Jaa


Auto-Vectorizer in Visual Studio 2012 – Did It Work?

 

If you’ve not read previous posts in this series about auto-vectorization, you may want to begin at the beginning.

This post will explain how to find out which loops in your C++ program were auto-vectorized.   Here is an example program, stored in a file called Source.cpp, with which to experiment:

  1. int main() {
  2.   const int N = 50;           // array dimensions
  3.   int a[N], b[N], c[N];
  4.   for (int n = 0; n < N; ++n) a[n] = b[n] * c[n];
  5. }

To keep things simple, I have missed out code to initialize the arrays b or c.  However, that doesn’t matter for the purpose of this post.

Running from the Command Line

Let’s start by running this program from the command-line (we’ll explain what to do in the Visual Studio IDE in a few minutes).

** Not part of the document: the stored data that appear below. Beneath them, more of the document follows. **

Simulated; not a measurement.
{"formula": "BiMnRuO6", "space_group": "P4_2nm", "property": "Bader charges", "method": {"name": "r²SCAN+U (U = 1.7 eV on Mn), with Bader's analysis of the density", "program": "our DFT code", "known_error": "In our tests on over 100 crystals, our DFT code's and VASP's mean charges of an element differed by 0.01 e in the median, and by about 0.3 e at most, in perchlorates, where our DFT code's match a calculation with all the electrons."}, "notes": ["Sites are numbered by element in the order of the structure's list, and are given only where an element's atoms differ by 0.05 e or more.", "A Bader charge is not an oxidation state: in a salt it's usually smaller, and in an alloy it also counts how the atoms share the space.", "Our own script averages the atoms' charges, and gives any maximum of the density on a bond between two like atoms of a non-metal or metalloid to those atoms.", "Electrons between the atoms, as in an electride, count as an atom's unless the density has a maximum there.", "The values leave out spin–orbit coupling.", "The remaining notes are on the crystal's structure and ground state.", "The magnetic orders were compared without spin–orbit coupling, which is strong on Ru, and can change which is lowest.", "r²SCAN+U can choose the wrong magnetic order, or give one to a crystal that really has none."], "caution": "The crystal's structure or ground state is in some doubt; see the notes after the results.", "structure": {"cell": {"a": 4.768, "c": 9.416}, "sites": [["Bi", "2a", 0, 0, 0], ["Mn", "2a", 0, 0, 0.3329], ["Ru", "2a", 0, 0, 0.6665], ["O", "4c", 0.1761, 0.1761, 0.4946], ["O", "4c", 0.1911, 0.1911, 0.813], ["O", "4c", 0.2041, 0.2041, 0.1764]], "relaxed_in": "r²SCAN+U (U = 1.7 eV on Mn)", "starting_structure": "a calculated one from the Alexandria database"}, "values": {"mean_charges_e": {"Bi": 2.38, "Mn": 1.89, "Ru": 2.06, "O": -1.06}, "charges_of_unlike_sites_e": {"O1": -1.09, "O2": -1.0, "O3": -1.08}, "mean_basin_volumes_Å3": {"Bi": 14.1, "Mn": 7.9, "Ru": 10.4, "O": 12.4}}, "ground_state": {"method": "r²SCAN+U", "program": "our DFT code", "energy_above_hull_meV_per_atom": 116, "magnetic_order": "ferrimagnetic", "kind_of_order_is_decided_in_this_method": false}, "notes_on_the_results": {"notes": ["The remaining notes are on the crystal's structure and ground state.", "The crystal lies 116 meV per atom above another structure of this formula, one from our own calculations in space group P312.", "The magnetic order is undecided, since the lowest states are too close to rank with confidence.", "The gap depends on the order: in r²SCAN+U and on the same k-points, another state, with opposed spins and no net moment, has a gap of 0.22 eV.", "The crystal comes out as a metal with its U, which suits insulators: a U favours moments, and an order of charges or orbitals that would open a gap can be missed."]}, "run_times": {"this_property": ["Our DFT code, r²SCAN+U single point with Bader charges (18 atoms, 512 k-points, spin-polarised): 91 s on 16 vCPUs (AMD EPYC)."]}}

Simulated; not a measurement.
{"formula": "Tl3LaPr2Te6", "space_group": "C2/m", "property": "band gap", "method": {"name": "HSE06, without phonons or spin–orbit coupling, but for the values that name the coupling", "program": "our DFT code", "known_error": "In our tests on six semiconductors with 4f electrons in the core, HSE06's gap was narrower than the measured one, mostly an edge of absorption, by 0.35 eV on average and by up to 0.6."}, "notes": ["Real 4f levels can lie within the gap, and absorb light below it.", "Coordinates of k are in the reciprocal axes of the conventional cell.", "The remaining notes are on the crystal's structure and ground state.", "Pr is calculated as trivalent, with its 4f electrons held in the core, so their moment and levels are left out. Its PAW file is pslibrary's, regenerated with an added f projector that was set by agreement with VASP.", "The ground state's values with spin–orbit coupling are our DFT code's without it, plus the changes that VASP finds in r²SCAN, since our DFT code can't add it with our PAW files that hold 4f electrons in the core."], "structure": {"cell": {"a": 7.94, "b": 13.754, "c": 8.484, "beta": 108.17}, "sites": [["Tl", "2a", 0, 0, 0], ["Tl", "4g", 0, 0.3337, 0], ["La", "2d", 0, 0.5, 0.5], ["Pr", "4h", 0, 0.1667, 0.5], ["Te", "4i", 0.2394, 0, 0.725], ["Te", "8j", 0.243, 0.3322, 0.7256]], "relaxed_in": "r²SCAN+rVV10", "starting_structure": "a calculated one from the Alexandria database"}, "values": {"band_gap_eV": 1.08, "gap_type": "indirect", "valence_top_at": "zone-boundary point k = (0, 0, 0.5)", "conduction_bottom_at": "zone-boundary point k = (0.5, 0.5, −0.5)", "least_direct_gap_eV": 1.93, "least_direct_gap_at": "zone-boundary point k = (0, 0, 0.5)", "band_gap_with_spin_orbit_eV": 0.98, "least_direct_gap_with_spin_orbit_eV": 1.78}, "ground_state": {"method": "r²SCAN+rVV10", "program": "our DFT code", "energy_above_hull_meV_per_atom": 0, "band_gap_eV": 0.89, "band_gap_with_spin_orbit_eV": 0.79, "magnetic_order_without_4f_moments": "none"}, "notes_on_the_results": {"notes": ["The gap with spin–orbit coupling is HSE06's, less the 0.10 eV that the coupling takes from the gap in VASP's r²SCAN on this structure. That is only an estimate. The least direct gap with it is estimated in the same way. The coupling can't be added in our DFT code, since our PAW files with 4f electrons in the core are only scalar-relativistic."]}, "run_times": {"this_property": ["Our DFT code, HSE06 single point with band energies (12 atoms, 36 k-points, bands at 5 k-points): 3.8 min on 32 vCPUs (Intel Xeon)."]}}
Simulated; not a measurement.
{"formula": "BaCa(SeO4)2", "space_group": "R-3", "property": "spin–orbit splittings at the band edges", "method": {"name": "r²SCAN with spin–orbit coupling", "program": "dft", "known_error": "In our tests on 11 semiconductors with no atom heavier than tellurium, r²SCAN's split-off energies were typically 5% under the measured ones (in Carrier and Wei, arXiv:cond-mat/0403409), while its gaps are usually too narrow, and its spin splittings have had only one test against measurement (Sakano et al., arXiv:1205.3005)."}, "notes": ["The bands, and so the gap, were made self-consistent with spin–orbit coupling, with no atom moved.", "The crystal has an inversion, which with time reversal keeps every level twofold, so no band's spins are split.", "The remaining notes are on the crystal's structure and ground state.", "The gap in r²SCAN is typically 20 to 30% too narrow, by our tests."], "structure": {"cell": {"a": 5.222, "c": 22.931}, "sites": [["Ba", "3a", 0, 0, 0], ["Ca", "3b", 0, 0, 0.5], ["Se", "6c", 0, 0, 0.2502], ["O", "6c", 0, 0, 0.3221], ["O", "18f", 0.0164, 0.3083, 0.7716]], "relaxed_in": "r²SCAN", "starting_structure": "a calculated one from the Alexandria database"}, "values": {"r²SCAN_gap_without_the_coupling_eV": 4.8, "r²SCAN_gap_with_the_coupling_eV": 4.79, "valence_top_at": "Γ", "conduction_bottom_at": "Γ", "valence_spin_splitting_meV": 0, "valence_spin_splitting_coefficient_α_eV_Å": 0, "conduction_spin_splitting_meV": 0, "conduction_spin_splitting_coefficient_α_eV_Å": 0}, "ground_state": {"method": "r²SCAN", "program": "dft", "energy_above_hull_meV_per_atom": 36, "magnetic_order": "none"}, "notes_on_the_results": {"notes": ["Without the coupling, neither edge is a threefold level that lies clear of the other bands, so no split-off energy is given."]}, "run_times": {"this_property": ["r²SCAN+SOC single point with band energies (12 atoms, 49 k-points, with a search for the band edges over many further k-points): 10 s on 16 vCPUs (AMD EPYC)."]}}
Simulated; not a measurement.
{"formula": "RbNaAl2Cl8", "space_group": "R-3", "property": "band gap", "method": {"name": "HSE06, without phonons or spin–orbit coupling, but for the values that name the coupling", "program": "dft"}, "notes": ["Coordinates of k are in the reciprocal axes of the conventional cell."], "values": {"band_gap_eV": 6.92, "gap_type": "indirect, but nearly direct", "valence_top_at": "zone-boundary point k = (0, 0.5, 1)", "conduction_bottom_at": "Γ", "least_direct_gap_eV": 6.94, "least_direct_gap_at": "Γ", "band_gap_with_spin_orbit_eV": 6.91}, "structure": {"cell": {"a": 6.362, "c": 27.141}, "sites": [["Rb", "3a", 0, 0, 0], ["Na", "3b", 0, 0, 0.5], ["Al", "6c", 0, 0, 0.2516], ["Cl", "6c", 0, 0, 0.3305], ["Cl", "18f", 0.0023, 0.3573, 0.4397]], "relaxed_in": "r²SCAN+rVV10", "starting_structure": "a calculated one from the Alexandria database"}, "ground_state": {"method": "r²SCAN+rVV10", "program": "dft", "energy_above_hull_meV_per_atom": 0, "band_gap_eV": 6.18, "magnetic_order": "none"}, "notes_on_the_results": {"notes": ["The gap with spin–orbit coupling is HSE06's, less the 0.01 eV that the coupling takes from the gap in r²SCAN on this structure."], "on_the_method": {"known_error": "In our tests on 19 halides to which it gave over 6 eV, HSE06 was 2 eV narrower than the measured gap on average."}}, "run_times": {"this_property": ["HSE06 single point with band energies (12 atoms, 25 k-points, bands at 4 k-points): 12 s on 16 vCPUs (Intel Xeon).", "r²SCAN single point, 2 runs (12 atoms): 8 s (32 k-points) and 12 s (196 k-points) on 4 vCPUs (Intel Xeon).", "r²SCAN single point with band energies, 2 runs (12 atoms, 32 k-points): 7 s (bands at 25 k-points) and 17 s (bands at 51 k-points) on 4 vCPUs.", "r²SCAN+SOC single point with band energies (12 atoms, 32 k-points, with a search for the band edges over many further k-points): 6 s on 16 vCPUs (Intel Xeon).", "Together these used 7.7 vCPU-minutes.", "Of these, the runs added for a study of the band edges with spin–orbit coupling (methods run: r²SCAN, r²SCAN+SOC) used 4.5 vCPU-minutes.", "A calculation may also rest on runs that weren't added for it."]}}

cl /c /O2 /Qvec-report:1 Source.cpp

This command tells the compiler to compile Source.cpp, but not to go on and link (that’s the /c switch). The /O2 switch tells the compiler to generate code that is optimized for speed.  This is crucial: the auto-vectorizer kicks in only when you enable optimization.  Finally, the /Qvec-report:1 switch tells the compiler to report which loops were successfully vectorized.  (Remember that these command-line switches are case-sensitive: so spell them as shown).  And here is the output:

Microsoft (R) C/C++ Optimizing Compiler Version 17.00.50520 for x64
Copyright (C) Microsoft Corporation. All rights reserved.

source.cpp

--- Analyzing function: main
c:\source.cpp(4) : loop vectorized

This confirms that the loop on line 4 of Source.cpp, was indeed vectorized.

Please note that the /Qvec-report:1 switch is not present in the Beta drop of VS 11 from February.  But it will be included into the next public drop, available soon.

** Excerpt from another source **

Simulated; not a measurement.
{"formula": "Sc2Pt2SbAs", "space_group": "Pm", "property": "Bader charges", "method": {"name": "r²SCAN, with Bader's analysis of the density", "program": "our DFT code", "known_error": "In our tests on over 100 crystals, our DFT code's and VASP's mean charges of an element differed by 0.01 e in the median, and by about 0.3 e at most, in perchlorates, where our DFT code's match a calculation with all the electrons."}, "notes": ["Sites are numbered by element in the order of the structure's list, and are given only where an element's atoms differ by 0.05 e or more.", "A Bader charge is not an oxidation state: in a salt it's usually smaller, and in an alloy it also counts how the atoms share the space.", "Our own script averages the atoms' charges, and gives any maximum of the density on a bond between two like atoms of a non-metal or metalloid to those atoms.", "The values leave out spin–orbit coupling.", "The remaining notes are on the crystal's structure and ground state.", "With spin–orbit coupling a gap in r²SCAN is usually too narrow, so it needn't be nearer the real one than the gap without."], "caution": "The crystal's structure or ground state is in some doubt; see the notes after the results.", "structure": {"cell": {"a": 10.818, "b": 4.419, "c": 10.82, "beta": 109.51}, "sites": [["Sc", "1a", 0, 0, 0], ["Sc", "1a", 0.2412, 0, 0.7442], ["Sc", "1a", 0.4882, 0, 0.4928], ["Sc", "1a", 0.7365, 0, 0.2499], ["Sc", "1b", 0.1224, 0.5, 0.3723], ["Sc", "1b", 0.3654, 0.5, 0.124], ["Sc", "1b", 0.611, 0.5, 0.8658], ["Sc", "1b", 0.8673, 0.5, 0.6249], ["Pt", "1a", 0.2439, 0, 0.4957], ["Pt", "1a", 0.489, 0, 0.2481], ["Pt", "1a", 0.7413, 0, 0.9964], ["Pt", "1a", 0.9957, 0, 0.7515], ["Pt", "1b", 0.121, 0.5, 0.1237], ["Pt", "1b", 0.3614, 0.5, 0.8678], ["Pt", "1b", 0.6121, 0.5, 0.616], ["Pt", "1b", 0.8632, 0.5, 0.3731], ["Sb", "1a", 0.4894, 0, 0.9955], ["Sb", "1a", 0.7409, 0, 0.7459], ["Sb", "1a", 0.9916, 0, 0.4973], ["Sb", "1b", 0.8664, 0.5, 0.1223], ["As", "1a", 0.2439, 0, 0.2479], ["As", "1b", 0.1186, 0.5, 0.873], ["As", "1b", 0.366, 0.5, 0.6195], ["As", "1b", 0.6145, 0.5, 0.372]], "relaxed_in": "r²SCAN", "starting_structure": "a calculated one from the Open Quantum Materials Database"}, "values": {"mean_charges_e": {"Sc": 1.66, "Pt": -1.41, "Sb": -0.05, "As": -0.44}, "charges_of_unlike_sites_e": {"Pt1": -1.33, "Pt2": -1.33, "Pt3": -1.59, "Pt4": -1.41, "Pt5": -1.33, "Pt6": -1.41, "Pt7": -1.41, "Pt8": -1.5}, "mean_basin_volumes_Å3": {"Sc": 11.0, "Pt": 25.4, "Sb": 25.7, "As": 23.2}}, "ground_state": {"method": "r²SCAN", "program": "our DFT code", "energy_above_hull_meV_per_atom": 23, "magnetic_order": "none"}, "notes_on_the_results": {"notes": ["The remaining notes are on the crystal's structure and ground state.", "Without spin–orbit coupling, a narrow gap in r²SCAN of a compound of Sb, Te, Hg or Tl can be too wide as well as too narrow."]}, "run_times": {"this_property": ["Our DFT code, r²SCAN single point with Bader charges (24 atoms, 84 k-points): 49 s on 16 vCPUs (AMD EPYC)."]}}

The compiler also provides a /Qvec-report:2 switch.  This one tells you which loops were successfully auto-vectorized, and which were not, with a reason code.  Here is another snippet that includes a second loop (on line 5):

  1. int main() {
  2.   const int N = 50;           // array dimensions
  3.   int a[N], b[N], c[N];
  4.   for (int n = 0; n < N; ++n) a[n] = b[n] * c[n];
  5.   for (int n = 0; n < N; ++n) a[n] = a[n-1] + 7;
  6. }

And here is the corresponding report:

Microsoft (R) C/C++ Optimizing Compiler Version 17.00.50520 for x64
Copyright (C) Microsoft Corporation. All rights reserved.

source.cpp

--- Analyzing function: main
c:\source.cpp(4) : loop vectorized
c:\source.cpp(5) : loop not vectorized due to reason '1200'

As you can see, the compiler auto-vectorized the loop on line 4 (as before), but failed to auto-vectorize the one on line 5, with a reason code of 1200.  This loop is similar to Example 6 – Backward Dependency that we analyzed in a previous post.  Vectorizing this loop would produce wrong results, and the auto-vectorizer is smart enough to know this.

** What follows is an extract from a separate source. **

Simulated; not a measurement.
{"formula": "AlTa2O6", "space_group": "P4_2/mnm", "property": "band gap", "method": {"name": "HSE06, without phonons or spin–orbit coupling", "program": "dft", "known_error": "We have no test on such magnets, and in our tests on 44 magnetic insulators of 3d metals HSE06 missed the measured gap by 0.7 eV on average."}, "notes": ["HSE06's band edges were sought on its k-mesh, at points where the ground state's bands lie at or near their edges, and where its own levels pointed to a narrower gap. So a place that symmetry doesn't fix is usually taken from those bands, and is only rough.", "Spin–orbit coupling, which is left out, may change this gap.", "An atomic sphere holds only a third to three quarters of a 4d or 5d ion's spin.", "Coordinates of k are in the reciprocal axes of the conventional cell.", "The remaining notes are on the crystal's structure and ground state.", "r²SCAN can choose the wrong magnetic order, or give one to a crystal that really has none."], "values": {"band_gap_eV": 1.47, "gap_type": "indirect", "valence_top_at": "R", "conduction_bottom_at": "Z", "least_direct_gap_eV": 1.54, "least_direct_gap_at": "near k = (0.25, 0.25, 0.5)", "band_gap_with_spin_orbit_eV": null, "sizes_of_the_largest_moments_within_atomic_spheres_μB": {"Ta": 0.19}}, "structure": {"cell": {"a": 4.632, "c": 8.98}, "sites": [["Al", "2a", 0, 0, 0], ["Ta", "4e", 0, 0, 0.3392], ["O", "4f", 0.2859, 0.2859, 0], ["O", "8j", 0.3053, 0.3053, 0.3398]], "relaxed_in": "r²SCAN", "starting_structure": "a calculated one from the Alexandria database"}, "ground_state": {"method": "r²SCAN", "program": "dft", "energy_above_hull_meV_per_atom": 34, "band_gap_eV": 0.72, "band_gap_with_spin_orbit_eV": 0.69, "magnetic_order": "antiferromagnetic"}, "notes_on_the_results": {"notes": ["HSE06 with spin–orbit coupling isn't set up here for magnets. The change that the coupling makes in r²SCAN would leave a gap of 1.44 eV, but what it does to this partly filled shell there needn't hold in HSE06."]}, "run_times": {"this_property": ["HSE06 single point with band energies (18 atoms, 75 k-points, bands at 4 k-points, spin-polarised): 61 s on 16 vCPUs (Intel Xeon)."]}}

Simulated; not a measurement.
{"formula": "La3Ru3Al", "space_group": "Cmcm", "property": "Bader charges", "method": {"name": "r²SCAN, with Bader's analysis of the density", "program": "our DFT code", "known_error": "In our tests on over 100 crystals, our DFT code's and VASP's mean charges of an element differed by 0.01 e in the median, and by about 0.3 e at most, in perchlorates, where our DFT code's match a calculation with all the electrons."}, "notes": ["Sites are numbered by element in the order of the structure's list, and are given only where an element's atoms differ by 0.05 e or more.", "A Bader charge is not an oxidation state: in a salt it's usually smaller, and in an alloy it also counts how the atoms share the space.", "Our own script averages the atoms' charges, and gives any maximum of the density on a bond between two like atoms of a non-metal or metalloid to those atoms.", "Electrons between the atoms, as in an electride, count as an atom's unless the density has a maximum there."], "values": {"mean_charges_e": {"La": 1.21, "Ru": -1.62, "Al": 1.22}, "charges_of_unlike_sites_e": {"La1": 1.26, "La2": 1.19, "Ru1": -1.37, "Ru2": -1.74}, "mean_basin_volumes_Å3": {"La": 22.6, "Ru": 25.9, "Al": 11.8}}, "structure": {"cell": {"a": 4.109, "b": 11.267, "c": 13.591}, "sites": [["La", "4c", 0, 0.0256, 0.25], ["La", "8f", 0, 0.2986, 0.107], ["Ru", "4c", 0, 0.7315, 0.25], ["Ru", "8f", 0, 0.4124, 0.5845], ["Al", "4a", 0, 0, 0]], "relaxed_in": "r²SCAN", "starting_structure": "a calculated one from the Alexandria database"}, "ground_state": {"method": "r²SCAN", "program": "our DFT code", "energy_above_hull_meV_per_atom": 72, "magnetic_order": "none"}, "run_times": {"this_property": ["Our DFT code, r²SCAN single point with Bader charges (14 atoms, 324 k-points): 28 s on 16 vCPUs (AMD EPYC)."]}}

Before going on to explain the various reason codes, let’s catch up and explain how to request these results from the Visual Studio IDE.

Running from the IDE

For your project, select the “Release” (rather than “Debug”) configuration. (You can check the project properties to confirm that, under the covers, this sets the /O2 switch, just as we did above from the command-line).

In addition, navigate yourself to “Property Pages”, “Configuration Properties”, “C/C++”, “Command Line”, “Additional Options” and add: /Qvec-report:1.  Here’s a screen-shot:

clip_image002

The build shown in the screenshot is for x64, but you can equally well choose x86.  Now, whenever you build the project, the output will include a report saying which loops were successfully vectorized.  As in the case of requesting this report via the command-line, please note that the /Qvec-report:1 switch is not present in the Beta drop of VS11 from February.  But it will be included into the next public drop of VS11, available soon.

Reasons why Vectorization Was Not Possible

Recall that the auto-vectorizer is 100% safe: it will NEVER vectorize a loop if there is the slightest chance the generated code would produce wrong answers – answers different from that implied by the original sequential C++ code.

[NitPick again: what exactly are the answers implied by the sequential execution of a C++ program?  Answer: this is a deep question.  For our tiny examples, we will simply assume the answer is “obvious”.  For the general problem, try a web search for the topic “programming language semantics”]

Ensuring safety requires some pretty deep analysis of the input code.  It turns out that sometimes a loop would actually be safe to vectorize, but the analysis cannot prove it so.  The auto-vectorizer therefore refuses to vectorize that loop.  We say that its judgments are “conservative”.

The warnings from a /Qvec-report:2 run specify any of about 30 reason codes for why a given loop was not vectorized.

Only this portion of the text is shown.